The factory method used in this benchmark looks like this in the CL:

@patch
class List<E> {
  @patch
  factory List.filled(int length, E fill, {bool growable = false}) {
    if (E == int) {
      return unsafeCast<List<E>>(growable
          ? GrowableUnboxedIntList.filled(length, unsafeCast<int>(fill))
          : FixedLengthUnboxedIntList.filled(length, unsafeCast<int>(fill)));
    } else {
      return growable
          ? GrowableList<E>.filled(length, fill)
          : FixedLengthList<E>.filled(length, fill);
    }
  }
}

Somehow in the call sites for this TFA doesn't seem to figure out that if E is int then the returned class is a ModifiableUnboxedIntList, so we don't generate direct calls (and can't inline) ModifiableUnboxedIntList.operator []= and operator [].

The current class hierarchy is as shown in my comment above:

- abstract class ListBase (from standard library

| - abstract class _ListBase                      
| | - abstract class _ModifiableList
| | | - class _List                              
| | | - class _GrowableList
| | - class _ImmutableList

| - abstract class _UnboxedIntListBase           
| | - abstract class _ModifiableUnboxedIntListList // defines [] and []=, which we need to inline
| | | - class _UnboxedIntList                     
| | | - class _GrowableUnboxedIntList
| | - class _ImmutableUnboxedIntList

The list allocations in kernel look like this:

List<int> Function(int)
Block({
  final List<int> p = new List<int>.filled(n, 0);
  final List<int> q = new List<int>.filled(n, 0);
  final List<int> s = new List<int>.filled(n, 0);
  ...
})

@alexmarkov is there anything I can do to make p, q, s above have the type ModifiableUnboxedIntList (most specific superclass of GrowableUnboxedIntList and FixedLengthUnboxedIntList), so that the TFA will make method calls to ModifiableUnboxedIntList members direct calls and I can inline them in code generator?
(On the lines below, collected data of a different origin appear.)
Computed values

crystal	symmetry	system	measured	method	remark	calculated band gap [eV]
In2TeSe	Cm	+3% uniaxial strain along [010]	-	optB88-vdW	doubtful: it relaxed to a cell whose proportions differ from the given one's by over 8%	0.25
L12 Fe₃Pt	#221	-2.4% biaxial strain in the (110) plane	-	PBEsol+DMFT	-	0.00
Ru₂Al₃	#139	-2% uniaxial strain along [100]	-	HSE06	-	0.00
SrPdTe	#187	-	-	vdW-DF3-opt1	-	0.00
ZnGaAsS	#160	-	-	PBEsol	-	0.88
Ti	P6/mmm	+1.2% uniaxial strain along [1-100]	unstrained Ti (P63/mmc): band gap 0 eV (a metal, no gap)	HSE06	-	0.00
beryllium oxide	#223	at 15 GPa	BeO (P63mc) at ambient pressure: band gap 10.59 eV (ground-state structure, not zinc-blende; at Γ)	HSE06	-	7.30
Rb₂AuAgSe₂	#12	-	-	GW (G0W0@HSE06)	-	3.03
In₄Au₄BiSb₃	#215	on the lattice of In4Ni4BiSb3	-	PBEsol	-	0.00
BaSrMgAs₂	#36	at 0.5 GPa	-	HISS+SOC	-	1.69
AuInTe₄	#12	-3% biaxial strain in the (001) plane	-	HSE06	-	0.00
Al2GaB2P5	Cm	+1.5% uniaxial strain along [010]	-	DSH	-	1.39
TaVCu₆Zn₄	#139	at 20 GPa	-	HSE06	doubtful: it relaxed to a cell whose proportions differ from the given one's by over 8%	0.00
Ga2AlIn4P7	Imm2	-	-	r2SCAN	-	1.57
BaSrF₂	#166	+3% biaxial strain in the (0001) plane, other dimensions held	-	r2SCAN-L	-	0.00
Hg3CdSSe3	R3m	-	-	r2SCAN+SOC	-	0.00
ZrTiBSe	#187	-	-	WC	-	0.00
TiRhPtIn	#119	on the lattice of ScRhPtIn	-	HSE06	-	0.00
LaZrGe	#69	-	-	HSE06	-	0.00
manganese aluminum boride MAB phase	#65	-	band gap 0 eV (metallic, no gap)	WC	-	0.00
Hg₂STe	#156	-	-	PBEsol0+SOC	-	0.54
Al₂PBi	#122	-	-	r2SCAN+D3(BJ)	-	1.21
Ba₃SiS₄O	#160	-	-	DD-r2SCANH	-	4.78
MgGaAlO₄	#160	on the lattice of MgInAlO4	-	DD-PBE0	-	4.73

alexmarkov commented 1 year ago

TFA infers that E is int while analyzing List<int>.filled invocation, but it is not able to evaluate E == int expression (as it is actually a call (E).operator==(int), and _Type.operator== has an implementation in dart2wasm which goes down to calling external methods.

I think the easiest way to infer type of List<int>.filled result would be to specialize calls to this factory constructor before running TFA - as suggested above in https://github.com/dart-lang/sdk/issues/52714#issuecomment-1598983731.

osa1 commented 1 year ago

Thanks -- transforming the factory calls before TFA worked great. Current results:

Before:     13,783,500 us.
After:       6,068,000 us.
JIT:         3,080,470 us.
dart2js -O4: 2,812,000 us.

With the unboxing the benchmark is 2x faster, but still takes twice as long compared to VM (JIT).

Note: dart2wasm results above are with --omit-type-checks, as with type checks we can't benchmark anything -- the type checks just overwhelm everything else.